BEGIN Extracted text
Visual Portfolio, Posts & Image Gallery for WordPress

Inktober (2017)

Inktober (2017)

What is Inktober?
Started in 2009 by Jake Parker as a challenge to improve his inking skills and develop positive drawing habits, the basic rules have been to create a piece of art in ink, every day, and share it with people – online or offline. In 2016, Parker begun sharing official prompt lists for people to work with.

Prompt list for Inktober, 2017

Challenge Accepted
When the frustration at not using my ipad as much I thought I should aligned with an increasingly bleak looking work situation, and off the back of a team-initated drawing challenge, Inktober 2017 became the perfect escape. And the perfect excuse.

Instead of going back to my traditional art roots, I wanted to use the challenge to develop something else. A problem that had been sitting gathering dust: the ipad pro and apple pencil. The 31-day challenge would be a great opportunity to push ahead one day at a time with getting more comfortable sitting down with the ipad and smashing something out.

But of course, worth doing, worth overdoing.

Go on, I dare you

I never wrote it down but I remember setting myself a few ground rules for this Inktober challenge.

  • 1. Everything had to be done on the ipad with the apple pencil
  • 2. You have from 00:00 to 23:59 every day to work on a piece. No more, no less.
  • 3. Regardless of how finished or not it is, you have to post your final piece.
END Extracted text
## What you are asked to do
Does the Inktober text bear out each of these statements? Reply yes or no to each and quote the words that decide it.
(a) Official prompt lists were first shared by Parker in 2009.
(b) The writer's ground rules required all work to be done on the ipad with the apple pencil.
(c) Under the ground rules, a piece could be held back if it was unfinished.
BEGIN Dataset excerpt
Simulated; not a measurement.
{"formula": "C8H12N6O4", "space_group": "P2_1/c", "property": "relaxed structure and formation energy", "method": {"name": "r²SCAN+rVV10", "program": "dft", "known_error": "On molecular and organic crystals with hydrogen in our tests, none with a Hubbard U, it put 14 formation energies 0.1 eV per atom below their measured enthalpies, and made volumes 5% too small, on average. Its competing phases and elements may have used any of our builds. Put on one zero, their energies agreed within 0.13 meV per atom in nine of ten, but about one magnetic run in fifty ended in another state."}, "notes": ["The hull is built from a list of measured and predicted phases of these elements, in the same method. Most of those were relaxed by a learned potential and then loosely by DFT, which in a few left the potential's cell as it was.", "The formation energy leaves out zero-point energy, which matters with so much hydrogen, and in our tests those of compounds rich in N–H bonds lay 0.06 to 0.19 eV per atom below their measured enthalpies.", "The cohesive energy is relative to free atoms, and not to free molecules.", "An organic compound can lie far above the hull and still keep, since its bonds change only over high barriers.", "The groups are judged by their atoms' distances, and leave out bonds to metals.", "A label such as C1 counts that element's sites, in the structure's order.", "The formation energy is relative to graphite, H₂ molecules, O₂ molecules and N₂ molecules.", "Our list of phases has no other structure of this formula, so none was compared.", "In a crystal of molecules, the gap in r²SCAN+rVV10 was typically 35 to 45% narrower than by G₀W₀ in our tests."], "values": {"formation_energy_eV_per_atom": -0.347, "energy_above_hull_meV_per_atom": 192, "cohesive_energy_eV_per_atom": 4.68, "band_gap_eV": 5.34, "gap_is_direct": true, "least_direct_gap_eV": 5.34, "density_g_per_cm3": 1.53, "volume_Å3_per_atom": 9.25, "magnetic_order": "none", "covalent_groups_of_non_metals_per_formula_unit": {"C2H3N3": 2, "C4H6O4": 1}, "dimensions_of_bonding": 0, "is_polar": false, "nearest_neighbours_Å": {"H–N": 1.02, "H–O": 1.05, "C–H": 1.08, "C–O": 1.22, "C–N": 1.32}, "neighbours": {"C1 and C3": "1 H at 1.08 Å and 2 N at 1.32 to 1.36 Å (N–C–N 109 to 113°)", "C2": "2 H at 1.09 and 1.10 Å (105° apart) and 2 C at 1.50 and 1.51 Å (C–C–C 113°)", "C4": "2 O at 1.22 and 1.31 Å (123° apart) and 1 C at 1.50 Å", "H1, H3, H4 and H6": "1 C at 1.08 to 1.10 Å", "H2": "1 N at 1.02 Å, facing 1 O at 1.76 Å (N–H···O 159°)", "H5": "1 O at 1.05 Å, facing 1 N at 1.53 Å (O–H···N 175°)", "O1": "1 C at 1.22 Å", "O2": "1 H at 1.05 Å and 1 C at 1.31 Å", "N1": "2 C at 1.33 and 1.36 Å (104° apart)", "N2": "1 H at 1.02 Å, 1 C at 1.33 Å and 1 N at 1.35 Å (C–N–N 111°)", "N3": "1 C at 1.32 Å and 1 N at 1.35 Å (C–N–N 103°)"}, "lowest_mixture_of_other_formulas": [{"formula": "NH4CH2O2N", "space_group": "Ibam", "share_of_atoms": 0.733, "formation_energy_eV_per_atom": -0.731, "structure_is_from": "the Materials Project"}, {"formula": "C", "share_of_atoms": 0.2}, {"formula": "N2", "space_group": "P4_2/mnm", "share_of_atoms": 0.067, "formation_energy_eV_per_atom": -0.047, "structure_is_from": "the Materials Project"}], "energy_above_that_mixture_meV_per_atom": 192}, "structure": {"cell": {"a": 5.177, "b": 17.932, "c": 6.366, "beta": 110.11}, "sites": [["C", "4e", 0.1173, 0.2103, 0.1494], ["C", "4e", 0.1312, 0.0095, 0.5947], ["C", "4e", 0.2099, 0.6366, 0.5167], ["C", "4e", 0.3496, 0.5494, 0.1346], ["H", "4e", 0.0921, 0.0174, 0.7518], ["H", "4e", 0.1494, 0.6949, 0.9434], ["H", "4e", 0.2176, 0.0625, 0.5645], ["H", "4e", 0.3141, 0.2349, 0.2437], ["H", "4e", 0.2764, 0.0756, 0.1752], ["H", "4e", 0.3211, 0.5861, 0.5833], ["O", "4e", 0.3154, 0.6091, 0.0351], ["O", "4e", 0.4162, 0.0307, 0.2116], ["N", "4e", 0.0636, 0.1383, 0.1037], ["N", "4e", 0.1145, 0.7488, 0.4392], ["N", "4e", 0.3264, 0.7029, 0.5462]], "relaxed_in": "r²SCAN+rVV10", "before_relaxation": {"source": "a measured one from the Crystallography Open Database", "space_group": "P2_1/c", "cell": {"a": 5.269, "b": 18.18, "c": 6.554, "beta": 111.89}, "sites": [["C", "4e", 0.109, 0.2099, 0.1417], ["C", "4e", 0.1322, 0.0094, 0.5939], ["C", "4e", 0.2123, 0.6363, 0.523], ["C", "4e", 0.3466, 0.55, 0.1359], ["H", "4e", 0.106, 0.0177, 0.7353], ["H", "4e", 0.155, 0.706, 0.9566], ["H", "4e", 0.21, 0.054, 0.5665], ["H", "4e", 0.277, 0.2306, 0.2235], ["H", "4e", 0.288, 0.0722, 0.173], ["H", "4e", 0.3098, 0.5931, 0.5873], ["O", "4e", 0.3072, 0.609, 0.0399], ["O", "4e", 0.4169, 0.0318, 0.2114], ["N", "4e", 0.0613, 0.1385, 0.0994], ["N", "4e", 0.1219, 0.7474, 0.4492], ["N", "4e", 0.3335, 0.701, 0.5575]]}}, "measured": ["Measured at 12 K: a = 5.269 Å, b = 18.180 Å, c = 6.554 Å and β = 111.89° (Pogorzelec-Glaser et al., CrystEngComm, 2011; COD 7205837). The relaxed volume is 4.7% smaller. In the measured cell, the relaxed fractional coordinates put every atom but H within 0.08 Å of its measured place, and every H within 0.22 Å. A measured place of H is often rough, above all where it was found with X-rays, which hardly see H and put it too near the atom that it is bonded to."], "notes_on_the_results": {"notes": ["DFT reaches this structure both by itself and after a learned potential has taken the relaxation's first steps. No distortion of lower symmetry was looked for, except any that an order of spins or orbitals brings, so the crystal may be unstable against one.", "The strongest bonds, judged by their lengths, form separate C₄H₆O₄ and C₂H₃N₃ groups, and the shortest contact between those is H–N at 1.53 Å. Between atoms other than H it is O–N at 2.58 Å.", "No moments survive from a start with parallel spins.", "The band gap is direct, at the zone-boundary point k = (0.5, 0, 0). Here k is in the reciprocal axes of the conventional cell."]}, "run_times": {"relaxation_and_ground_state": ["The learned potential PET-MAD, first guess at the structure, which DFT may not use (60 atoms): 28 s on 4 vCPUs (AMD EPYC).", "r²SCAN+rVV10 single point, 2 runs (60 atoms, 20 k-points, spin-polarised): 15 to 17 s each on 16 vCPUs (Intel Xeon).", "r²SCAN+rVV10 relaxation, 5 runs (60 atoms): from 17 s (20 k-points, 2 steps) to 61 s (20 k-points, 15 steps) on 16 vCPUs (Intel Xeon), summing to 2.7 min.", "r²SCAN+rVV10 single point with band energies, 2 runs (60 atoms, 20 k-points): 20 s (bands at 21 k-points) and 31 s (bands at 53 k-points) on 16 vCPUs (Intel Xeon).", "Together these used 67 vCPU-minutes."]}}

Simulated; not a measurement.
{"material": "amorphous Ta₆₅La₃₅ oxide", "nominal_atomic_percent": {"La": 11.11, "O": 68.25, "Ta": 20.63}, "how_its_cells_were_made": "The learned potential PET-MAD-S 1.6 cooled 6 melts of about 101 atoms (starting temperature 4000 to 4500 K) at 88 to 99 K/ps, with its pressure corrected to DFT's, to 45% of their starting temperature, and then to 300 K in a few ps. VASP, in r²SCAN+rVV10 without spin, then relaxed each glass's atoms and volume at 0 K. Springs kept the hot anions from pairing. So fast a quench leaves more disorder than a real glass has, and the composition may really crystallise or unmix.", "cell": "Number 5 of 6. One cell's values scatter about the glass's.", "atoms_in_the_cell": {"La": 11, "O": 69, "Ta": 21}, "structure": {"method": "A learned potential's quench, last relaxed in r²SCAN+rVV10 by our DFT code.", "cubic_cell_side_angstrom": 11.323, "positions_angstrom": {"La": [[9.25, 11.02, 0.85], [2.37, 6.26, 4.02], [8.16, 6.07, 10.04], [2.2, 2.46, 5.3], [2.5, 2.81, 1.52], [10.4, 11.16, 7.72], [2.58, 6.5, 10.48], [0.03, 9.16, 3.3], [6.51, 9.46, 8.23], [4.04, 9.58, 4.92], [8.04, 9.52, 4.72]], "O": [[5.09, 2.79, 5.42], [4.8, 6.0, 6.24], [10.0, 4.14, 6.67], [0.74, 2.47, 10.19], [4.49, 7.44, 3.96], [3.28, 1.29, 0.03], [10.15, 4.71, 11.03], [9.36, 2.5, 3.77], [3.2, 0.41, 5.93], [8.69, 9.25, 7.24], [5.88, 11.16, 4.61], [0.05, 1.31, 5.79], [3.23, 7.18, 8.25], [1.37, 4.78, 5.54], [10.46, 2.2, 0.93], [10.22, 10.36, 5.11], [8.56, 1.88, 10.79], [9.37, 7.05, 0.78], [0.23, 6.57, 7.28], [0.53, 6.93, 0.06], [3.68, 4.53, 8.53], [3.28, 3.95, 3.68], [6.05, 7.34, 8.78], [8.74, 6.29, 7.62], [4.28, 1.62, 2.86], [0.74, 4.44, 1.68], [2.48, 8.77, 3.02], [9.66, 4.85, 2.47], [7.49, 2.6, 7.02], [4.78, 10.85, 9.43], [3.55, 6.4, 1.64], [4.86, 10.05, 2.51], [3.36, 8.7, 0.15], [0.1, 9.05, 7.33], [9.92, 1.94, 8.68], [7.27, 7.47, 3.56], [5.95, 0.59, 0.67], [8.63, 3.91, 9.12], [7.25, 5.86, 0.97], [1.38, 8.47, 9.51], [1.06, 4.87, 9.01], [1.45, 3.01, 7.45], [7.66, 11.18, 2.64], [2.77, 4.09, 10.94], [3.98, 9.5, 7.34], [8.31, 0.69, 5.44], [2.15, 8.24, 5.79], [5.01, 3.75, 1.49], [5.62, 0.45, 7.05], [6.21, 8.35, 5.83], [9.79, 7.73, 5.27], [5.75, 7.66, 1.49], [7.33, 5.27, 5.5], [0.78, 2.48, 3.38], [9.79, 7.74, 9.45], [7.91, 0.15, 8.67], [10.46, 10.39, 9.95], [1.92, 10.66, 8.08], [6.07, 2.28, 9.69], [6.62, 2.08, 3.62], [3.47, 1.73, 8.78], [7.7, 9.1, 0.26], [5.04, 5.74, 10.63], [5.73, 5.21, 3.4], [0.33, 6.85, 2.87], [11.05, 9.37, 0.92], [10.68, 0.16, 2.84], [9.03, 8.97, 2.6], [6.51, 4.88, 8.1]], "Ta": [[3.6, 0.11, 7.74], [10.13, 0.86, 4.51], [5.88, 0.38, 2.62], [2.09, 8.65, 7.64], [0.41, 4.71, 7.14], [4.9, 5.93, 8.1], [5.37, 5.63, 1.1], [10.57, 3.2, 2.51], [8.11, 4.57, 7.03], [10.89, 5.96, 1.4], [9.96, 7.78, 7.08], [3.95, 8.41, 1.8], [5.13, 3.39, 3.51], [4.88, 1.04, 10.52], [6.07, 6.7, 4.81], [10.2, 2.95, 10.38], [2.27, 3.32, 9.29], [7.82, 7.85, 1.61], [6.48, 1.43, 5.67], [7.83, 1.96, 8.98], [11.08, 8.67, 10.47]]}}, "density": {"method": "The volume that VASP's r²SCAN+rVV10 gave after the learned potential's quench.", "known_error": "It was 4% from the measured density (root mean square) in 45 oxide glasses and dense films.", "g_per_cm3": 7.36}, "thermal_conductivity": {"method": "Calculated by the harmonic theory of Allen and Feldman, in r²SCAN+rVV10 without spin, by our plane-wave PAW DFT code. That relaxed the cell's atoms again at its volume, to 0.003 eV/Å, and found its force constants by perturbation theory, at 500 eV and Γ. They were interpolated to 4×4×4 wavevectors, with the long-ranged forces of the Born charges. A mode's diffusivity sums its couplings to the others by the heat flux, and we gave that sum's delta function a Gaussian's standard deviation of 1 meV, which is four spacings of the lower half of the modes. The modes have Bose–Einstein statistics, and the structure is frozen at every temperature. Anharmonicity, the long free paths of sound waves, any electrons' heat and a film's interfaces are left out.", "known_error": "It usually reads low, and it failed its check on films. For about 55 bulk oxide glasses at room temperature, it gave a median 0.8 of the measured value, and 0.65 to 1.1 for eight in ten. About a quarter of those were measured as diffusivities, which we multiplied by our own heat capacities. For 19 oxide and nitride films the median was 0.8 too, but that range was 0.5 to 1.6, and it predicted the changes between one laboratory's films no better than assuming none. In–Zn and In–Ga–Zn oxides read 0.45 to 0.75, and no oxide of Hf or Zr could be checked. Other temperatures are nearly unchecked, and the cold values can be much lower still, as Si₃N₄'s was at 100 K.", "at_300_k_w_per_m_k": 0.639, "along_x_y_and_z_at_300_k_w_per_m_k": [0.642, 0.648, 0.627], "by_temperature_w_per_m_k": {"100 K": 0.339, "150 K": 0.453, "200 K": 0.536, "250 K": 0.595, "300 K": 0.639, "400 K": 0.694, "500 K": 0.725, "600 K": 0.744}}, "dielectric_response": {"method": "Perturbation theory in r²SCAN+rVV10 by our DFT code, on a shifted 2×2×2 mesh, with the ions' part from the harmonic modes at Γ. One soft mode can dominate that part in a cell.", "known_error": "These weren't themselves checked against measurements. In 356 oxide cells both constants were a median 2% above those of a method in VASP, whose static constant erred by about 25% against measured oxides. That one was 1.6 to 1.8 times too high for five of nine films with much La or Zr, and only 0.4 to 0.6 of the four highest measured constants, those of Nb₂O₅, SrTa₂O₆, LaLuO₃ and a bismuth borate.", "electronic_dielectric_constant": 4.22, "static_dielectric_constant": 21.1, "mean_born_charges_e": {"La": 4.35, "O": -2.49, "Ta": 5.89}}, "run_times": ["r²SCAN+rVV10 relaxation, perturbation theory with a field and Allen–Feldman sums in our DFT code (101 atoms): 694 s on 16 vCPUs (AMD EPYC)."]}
END Dataset excerpt
## Problem solution
(a) No: "In 2016, Parker begun sharing official prompt lists for people to work with."
(b) Yes: "Everything had to be done on the ipad with the apple pencil"
(c) No: "Regardless of how finished or not it is, you have to post your final piece."